Hillhouse also gained access to some hot early-stage investment opportunities this year, including a $550 million fundraising by the Southeast Asia-focused e-commerce startup Sea.
The firm can boast cross-border investments too – in one case bringing San Francisco-based Peet's Coffee, a craft chain rivaling Starbucks in its home market, to China, in another partnering with Britain’s Aviva and Tencent to develop a digital insurance company in Hong Kong.
Worth noting also, given our traditional emphasis on exits, is that Hillhouse has a pipeline of them building up. We Doctor Group, an online healthcare services firm, for example, is planning an IPO in Hong Kong in the second half of 2018.
BEST BORROWER: Government of Mongolia
The Government of Mongolia started 2017 facing the prospect of a default and debt restructuring that would have set its credit standing back years. It ended the year with two outstanding liability management exercises under its belt.

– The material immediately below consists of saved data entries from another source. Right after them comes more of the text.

Relaxed structures from a DFT study of the L12 Al3Sc(111) / 27.7 O atoms per nm² / L12 Al3Sc(111) junction

They can include metastable forms and reference structures, such as a clean host or a free molecule. Learned potentials proposed many of the starting structures, and made any amorphous part.

The stack (Al90O24Sc30), relaxed in r2SCAN under constraints:
144
Lattice="10.0101 0 0 -5.005 8.669 0 0 0 37" pbc="T T F"
Al 1.668 0 6.5
Sc 6.673 0 6.5
Al -0.834 1.445 6.5
Al 4.171 1.445 6.5
Sc 1.668 2.89 6.5
Al 6.673 2.89 6.5
Al -0.834 4.335 6.5
Al 4.171 4.335 6.5
Sc -3.337 5.779 6.5
Al 1.668 5.779 6.5
Al -0.834 7.224 6.5
Al 4.171 7.224 6.5
Sc 3.337 0 8.859
Al 8.342 0 8.859
Al 0.834 1.445 8.859
Al 5.839 1.445 8.859
Sc -1.668 2.89 8.859
Al 3.337 2.89 8.859
Al 0.834 4.335 8.859
Al 5.839 4.335 8.859
Al -1.668 5.779 8.859
Sc 3.337 5.779 8.859
Al -4.171 7.224 8.859
Al 0.834 7.224 8.859
Al 4.995 0.003 11.247
Al -0.009 2.891 11.25
Sc 5.004 2.893 11.23
Al 2.503 4.346 11.248
Al 7.527 4.3 11.198
Sc -0.004 5.78 11.23
Al 4.967 5.779 11.196
Al -2.483 7.259 11.199
Sc 10.007 0.002 11.258
Al 2.51 1.439 11.253
Al 7.51 1.454 11.251
Al 2.502 7.214 11.253
Sc -3.334 5.774 13.437
Sc 6.659 0.004 13.619
Al 4.157 1.431 13.63
Sc 1.67 2.903 13.619
Al 1.685 5.783 13.628
Al 1.708 0.019 13.683
Al -0.865 1.497 13.694
Al 6.666 2.888 13.657
Al -0.83 4.338 13.658
Al 4.162 4.333 13.658
Al -0.829 7.229 13.657
Al 4.132 7.197 13.684
O 6.639 5.834 15.417
Al 8.293 0 16.014
Al 0.855 1.486 16.013
Al 5.892 1.376 16.06
Al 3.241 2.888 16.06
Al 0.864 4.252 16.059
Al 5.84 4.379 16.139
Al -1.712 5.799 16.139
Al 0.879 7.305 16.06
Al 5.811 7.269 16.129
O 4.984 2.861 16.72
O 0.032 5.782 16.719
O 5.132 0.005 17.157
O 7.439 1.331 17.172
O 2.431 1.563 17.169
O 0.128 2.89 17.171
O 2.43 4.225 17.157
O 7.459 4.414 17.18
O 5.09 5.766 17.234
O -2.538 7.142 17.234
O 2.431 7.343 17.169
Sc 3.344 0.027 18.228
Sc 8.348 2.874 18.218
Sc 3.306 5.784 18.228
Sc 6.672 0.006 18.745
Sc 1.66 2.891 18.745
Sc 6.665 5.79 18.792
O 4.877 0.01 19.814
O 2.56 1.348 19.82
O 7.564 1.557 19.817
O -0.13 2.895 19.817
O 7.564 4.231 19.821
O 2.553 4.448 19.814
O 4.873 5.79 19.846
O 2.554 7.124 19.82
O -2.449 7.342 19.846
O 10.002 0.008 20.321
O 4.998 2.899 20.328
O -0.01 5.788 20.327
Al 1.748 0.013 20.924
Al 4.122 1.378 20.923
Al 9.125 1.528 20.921
Al 6.755 2.894 20.919
Al -0.884 4.263 20.919
Al 4.114 4.417 20.925
Al 1.746 5.786 20.923
Al 4.115 7.159 20.925
Al -0.882 7.312 20.925
Sc 3.329 0.012 23.326
Al 8.311 0.009 23.324
Al 5.843 1.436 23.323
Al 0.836 1.473 23.322
Al 3.305 2.9 23.325
Sc 8.333 2.899 23.322
Al 0.835 4.324 23.322
Al 5.841 4.365 23.324
Al -1.701 5.789 23.326
Sc 3.324 5.788 23.326
Al 5.841 7.214 23.325
Al 0.836 7.254 23.323
Al 5.007 0.01 25.701
Sc 10.002 0.01 25.72
Al 7.494 1.444 25.698
Al 2.489 1.465 25.699
Al 0.001 2.899 25.7
Sc 4.997 2.899 25.72
Al 2.488 4.333 25.699
Al 7.494 4.355 25.698
Sc -0.008 5.789 25.719
Al 5.006 5.789 25.701
Al -2.516 7.223 25.699
Al 2.489 7.244 25.699
Al 1.659 0.01 28.082
Sc 6.664 0.01 28.082
Al 4.161 1.454 28.082
Al 9.166 1.454 28.082
Sc 1.659 2.899 28.082
Al 6.664 2.899 28.082
Al -0.844 4.344 28.082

In the process, it effectively managed to halve its borrowing costs in the space of a year-and-a-half.
The first deal came in March after the country agreed an Extended Fund Facility with the IMF. It involved an exchange offering for Development Bank of Mongolia paper due 2017 into a new sovereign deal due 2024.
When the government first contemplated an exchange offering, no one and least of all, its paymaster the IMF, was sure whether a market driven deal was possible. As a result, this was the deal we awarded Mongolian deal of the year to because we felt it faced greater challenges than the second transaction in October.
In some respects, the government got lucky as the commodities cycle was back on an upswing and investors were desperate for yield. But it also had to re-gain their trust. Its economic programme and the global roadshow it undertook to explain it did just that and the $125 million new money component attracted $3.3 billion in demand.
Later in the year it was back with another liability management exercise. This time it felt more confident to attempt a tender offering, successfully switching 2018 paper for new 2023 maturities.
BEST M&A HOUSE: Morgan Stanley
Morgan Stanley continued to dominate cross-border M&A deals in the region and was particularly strong in the key market of China.
While it worked on about $116 billion worth of announced deals in Asia ex-Japan and Australia we were also impressed by its advice across sectors and countries.
It nailed a key theme of the year, working on sell-side mandates for multinationals rethinking their strategies in China. One standout example of this was Morgan Stanley’s role as exclusive financial adviser to McDonald’s on the sale of control of its China business to CITIC Group and Carlyle. McDonald’s will receive a royalty fee based on a percentage of sales and retain a 20% stake.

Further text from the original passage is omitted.